Egusi soup can also be eaten with white rice, but in my opinion that does not blend well. Doing that is like insulting the beauty of the soup.
A Story About Egusi Soup
I remember a day when an immigration officer was invited to eat Egusi soup. The soup was dished onto a plate and you could see the assorted meats and fish arranged beautifully on top. Everyone's mouth was watering. Just before the officer could dip his eba ball into the soup, his phone rang. He froze mid-motion and looked at the caller. It was his colleague Bob. He swore under his breath. Everyone was eyeing his plate, and he knew that if he stood up, that would be the end of it.
"Wetin happen Bob?" (What happened, Bob?) he asked in a voice that could kill a fly.
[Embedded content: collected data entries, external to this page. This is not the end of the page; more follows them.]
Ag2GeSiTe4 [Ama2] by DFT-r2SCAN → volumetric mass density 5.338 g cm⁻³, average nearest-neighbour interatomic distance 2.634 Å, a 9.033 Å, b-axis length 8.914 Å, c-axis lattice parameter 12.78 Å
Al1 Au1 S2 [I-42d] by RPA@r2SCAN → formation energy -0.80 eV atom⁻¹
Hg1 S1 [P3m1] by DFT-PBEsol → calculated band gap 0.00 eV [observed: Hg1 S1 (phase not stated): band gap 2.0 eV (pigment vermilion)]
N1 O5 V1 [P4/nmm] by rev-vdW-DF2 → orientationally averaged effective hole mass (harmonic average) 2.011 m_e, median energy of optical excitations 4.682 eV
In1 Mn1 Pd6 [P4/mmm] by SevenNet-0 (machine-learned potential) (remark: without LO-TO splitting) → highest Γ-point phonon frequency 176 cm-1
C2 Cu1 N3 [Cmcm], under +3.6% shear between [001] and [100] by HSE06+D3(BJ) → calculated smallest valence-to-conduction band gap at the same k-point 3.606 eV, median energy of optical excitations 6.980 eV
Ag2 Pt5 Zr1 [I4/mmm] by DFT (LDA) → electronic DOS in a window of about ±0.2 eV centered on the Fermi energy 0.643 states/eV per atom
pyrite-type PdS2, under 4 GPa by DFT-r2SCAN → cell volume per atom 16.7 Å3/atom [observed: PdS2 (Pbca) at ambient pressure: volume 18.99 Å³/atom (diffraction)]
C12H10N2Te2 [P1] by HSE06+D3(BJ) → calculated band gap 2.47 eV
C10H8 [P21/c], at 1.5 GPa by r2SCAN+D3(BJ) → calculated band gap 3.05 eV [observed: C10H8 (P21/c) at ambient pressure: optical gap 3.9 eV (lowest singlet exciton)]
Ag3 Al3 Co2 [P4/mmm], under 7.5 GPa by SCAN+rVV10 → net spin moment 0.26 Bohr magnetons per atom
HgZn3S2Se2 [Pmm2] by DFT-PBEsol (remark: doubtful) → static relative permittivity 13.4
TaTiIr10 [Pmmm], -2% biaxial strain in the (001) plane by DFT-r2SCAN → calculated band gap 0.00 eV
C3 N1 Ti3 V1 [R3m] by SG4 → formation energy -1.07 eV atom⁻¹
Ge1 O1 [I4/m] by HSE06@PBE → calculated band gap 2.11 eV
Ce1 F1 S1 [P4/nmm] by DFT-r2SCAN → degree of spin polarisation around EF 98.00 %, highest spin moment of any atom 0.941 Bohr magnetons
ordered Cd0.125Mg0.875S0.75Se0.25 [P3m1] by DFT-HSE06 → calculated band gap 3.43 eV
Ag5Ga3 [C2/m] by PET-OMat-S (machine-learned potential) → Voigt–Reuss–Hill shear modulus 9.29 GPa, VRH Young's modulus 26.70 GPa, isotropic Poisson ratio (VRH) 0.437, polycrystalline longitudinal sound velocity 3.086 km/s, vt (polycrystal) 1.030 km/s, Debye characteristic temperature from elastic data 133.8 K
Ag5 Nb1 [P4/mmm] by DFT-r2SCAN → volumetric mass density 10.12 g cm⁻³, average nearest-neighbour interatomic distance 2.837 Å, a 2.837 Å, c-axis lattice parameter 12.88 Å, average distance from the Nb site to its 12 nearest neighbors 2.930 Å
YPd4Cu2Al [R-3m] by PET-OMAD-S (machine-learned potential) → cell volume per atom 15.0 Å3/atom
Co3 Fe3 Pt2 [Fmmm], -0.75% biaxial strain parallel to (010) by EAM (force field) → energy difference ΔE with respect to the unstrained lattice 0.380 meV/atom, mean in-plane stress σ∥ (positive = tensile) -0.740 GPa
HfTi2VO8 [C222], -0.8% biaxial strain in the (100) plane by DFT-r2SCAN → maximum first-shell bond length around vanadium 1.957 Å, out-of-plane strain normal to (100) 0.912 %
Ag2 Pb1 Se3 [Cmc2_1] by MACE-MPA-0 (machine-learned potential) → K0 42 GPa
Se2 Te4 Zr3 [P-3m1] by DFT (LDA) → formation energy -1.04 eV atom⁻¹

Calculated properties

## LiCrBr4 (P2/m)
r2SCAN+rVV10 results
phonon mean-free-path at a normalised accumulated thermal conductivity of 0.5 at room temperature (Peierls–Boltzmann equation, r²SCAN): 14.0 nm
4-phonon to total scattering rate ratio for heat-carrying modes (phonon BTE, r2SCAN, 300 K): 9.9 %

## Hf2GaN (P63/mmc)
r2SCAN+rVV10 results
phonon mean-free-path at a normalised accumulated thermal conductivity of 0.5 at room temperature (Peierls–Boltzmann equation, r²SCAN): 41.2 nm
4-phonon to total scattering rate ratio for heat-carrying modes (phonon BTE, r2SCAN, 300 K): 6.0 %

## Sr3Fe2O5 (Immm)
DFT (r2SCAN) results
phonon mean-free-path at a normalised accumulated thermal conductivity of 0.5 at room temperature (Peierls–Boltzmann equation, r²SCAN): 18.9 nm
4-phonon to total scattering rate ratio for heat-carrying modes (phonon BTE, r2SCAN, 300 K): 7.5 %

## InSbTe3 (R3m)
r2SCAN+rVV10 results
phonon mean-free-path at a normalised accumulated thermal conductivity of 0.5 at room temperature (Peierls–Boltzmann equation, r²SCAN): 10.0 nm
lattice contribution to the thermal conductivity at room temperature (directional average, single isotope per element, r2SCAN + BTE): 0.75 W/mK
4-phonon to total scattering rate ratio for heat-carrying modes (phonon BTE, r2SCAN, 300 K): 12.0 %
lattice thermal conductivity along the most conductive direction at room temperature (dispersion-corrected r2SCAN): 1.0 W/mK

Bob replied, but he could not hear him well, so he put the phone on speaker. "Bob, this na wrong time you dey call oh" (Bob, you are calling at the wrong time), he said, eyeing the soup and swallowing hard, his Adam's apple bulging.
"Oboy Seth, commander dey come" (My guy Seth, the commander is coming), Bob said.
"So?" Seth asked.
"Commander say before him reach, who no dey office done lose their job oh" (The commander said whoever is not in the office when he arrives will lose their job), Bob said.
"What!" Seth exclaimed, abandoning his plate of Egusi soup.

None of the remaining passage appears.